Partisan gamesmanship in politics has consequences. Tennessee's U.S. senators Lamar Alexander and Bob Corker surely know that, yet it didn't stop them from slow-walking President Obama's picks this year for five new board members for TVA's nine-member board. As a result, it looks like the board won't be able to muster a quorum to conduct official business for a while after the turn of the year, just when a new CEO from an investor-owned electric power company is scheduled to take the reins. Ratepayers in TVA's seven-state region of 9 million citizens are the ones who stand to get short-changed in the political chess game on the agency's leadership.

The pending interregnum in TVA's leadership changes didn't have to happen. President Obama submitted a nominee to the Senate for one board vacancy last February, and for four more since September. Though Sen. Alexander is a member of the Environment and Public Works Committee responsible for moving the nominations forward for routine Senate approval, he apparently did little to push the new slate of nominees to the Senate floor for a vote. Instead, he and Corker argue that the Obama administration was late to get the names to them, and they haven't enough time to vet them.

That's baloney -- and lame cover for the apparent reality. The fact is, both senators hoped to have a different president in January. They were hoping that they could toss Obama's nominees and get Mitt Romney to offer a new slate of Republicans for the TVA board. True, the TVA board isn't supposed to be partisan, but since congressional Republicans got the board expanded from three to nine members in 2006, Republicans have largely ruled it.

Obama's most recent picks may have changed the tilt, but it's not reasonable to suggest that they are unqualified or need extensive research to confirm their qualifications. Marilyn Brown, a current member, is a Georgia Tech professor, a distinguished visiting scientist at Oak Ridge National Laboratory and a co-recipient of the Nobel Peace Prize for her work on an intergovernmental panel on climate change. Lynn Evans is a CPA and board member of Memphis Light, Gas and Water, one of TVA's biggest power distributors. Peter Mahurin is chairman of Hilliard Lyons Financial Services and a board member of five large banking and industrial companies. Joe Ritch, an attorney, is chairman of the Tennessee Valley committee on military base realignment and co-chairman of the Tennessee Valley Growth Coordination Group. Michael McWherter, former gubernatorial candidate, is businessman and lawyer whose focus is banking and administrative law.
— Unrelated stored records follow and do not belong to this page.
DFT results

monoclinic sodium nickelate by optB86b-vdW => lattice parameter a 5.403 Å, b 2.844 Å, unit cell dimension c 5.546 Å, angle between the a and c axes 111.05 ° [observed: a = 5.321, b = 2.844, c = 5.582 Å (powder diffraction, on the paper's own axes)]
Ce3Ga3Ge2O10S3 [P-62c] by vdW-DF3-opt2 => lattice parameter a 10.113 Å, unit cell dimension c 7.375 Å
wurtz-stannite AgCd2GaS4 by OFR2 => lattice parameter a 8.114 Å, b 6.885 Å, unit cell dimension c 6.594 Å [observed: a = 8.139, b = 6.939, c = 6.601 Å (on the paper's own axes)]
double perovskite Sr2CaWO6 [No. 14] by B3LYP => lattice parameter a 5.799 Å, b 5.932 Å, unit cell dimension c 10.100 Å, angle between the a and c axes 125.17 ° [observed: a = 5.77, b = 5.854 Å (powder X-ray diffraction, on the paper's own axes)]
tetragonal Na2ZnGe2Se6 [No. 140] by rVV10 => lattice parameter a 7.844 Å, unit cell dimension c 19.091 Å [observed: a = 7.757, c = 18.734 Å (293 K, diffraction)]
monoclinic Tl3CuNb2Se12 [No. 14] by r2SCANh => lattice parameter a 9.806 Å, b 13.594 Å, unit cell dimension c 17.070 Å, angle between the a and c axes 118.29 °
orthorhombic Mg2GeSe4 [No. 62] by DFT (PBE) => lattice parameter a 13.623 Å, b 7.941 Å, unit cell dimension c 6.386 Å
L21 Pd2ZrSn by rVV10 => lattice parameter a 6.685 Å [observed: a = 6.561 Å (cubic MnCu2Al-type full Heusler, 300 K, powder XRD)]
rock-salt PbSe [Fm-3m] by vdW-DF-cx => lattice parameter a 6.115 Å [observed: a = 6.147 Å (300 K)]
orthorhombic Tl2Cu2SnS4 [No. 72] by LAK => lattice parameter a 5.444 Å, b 11.737 Å, unit cell dimension c 13.926 Å [observed: a = 5.379, b = 11.268, c = 13.413 Å (175 K, diffraction, on the paper's own axes)]
rhombohedral S [R-3] by r2SCAN meta-GGA => lattice parameter a 10.913 Å, unit cell dimension c 4.439 Å [observed: a = 10.818, c = 4.28 Å (rhombohedral S6, hexagonal axes)]
TbScO3 [Pnma] by r2SCAN meta-GGA => lattice parameter a 5.726 Å, b 7.915 Å, unit cell dimension c 5.434 Å [observed: a = 5.73, b = 7.916, c = 5.464 Å (orthorhombic perovskite, Pnma setting, powder X-ray diffraction, on the paper's own axes)]
In4Te3 [Pnnm] by optB88-vdW => lattice parameter a 13.006 Å, b 15.936 Å, unit cell dimension c 4.514 Å [observed: a = 12.756, b = 15.63, c = 4.441 Å (diffraction, on the paper's own axes)]
tetragonal AuI (gold monoiodide) [No. 138] by r2SCAN meta-GGA => lattice parameter a 4.398 Å, unit cell dimension c 14.343 Å [observed: a = 4.36 Å (AuI type, tetragonal)]
forsterite (Mg2SiO4) [Pnma] by AM05 => lattice parameter a 10.249 Å, b 6.006 Å, unit cell dimension c 4.771 Å [observed: a = 10.196 Å (298 K, powder XRD, on the paper's own axes)]
α-tantalum hemicarbide [No. 164] by r2SCAN0 => lattice parameter a 3.102 Å, unit cell dimension c 4.914 Å [observed: a = 3.105, c = 4.944 Å (hcp)]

The problem now is that Alexander and Corker's disinterest in pushing the nominees toward confirmation means that incoming CEO Bill Johnson will have to delay bringing major issues to the TVA board until new members can be installed. That's regrettable. TVA is weighing multi-billion-dollar nuclear plant cost and operations issues; the prospect of investing $1.2 billion to scrub a heavily polluting coal plant that was scheduled to be closed; and crunch decisions on whether and how to pursue alternative and renewable power, among other things. Partisan politics shouldn't prevail over such critical public issues.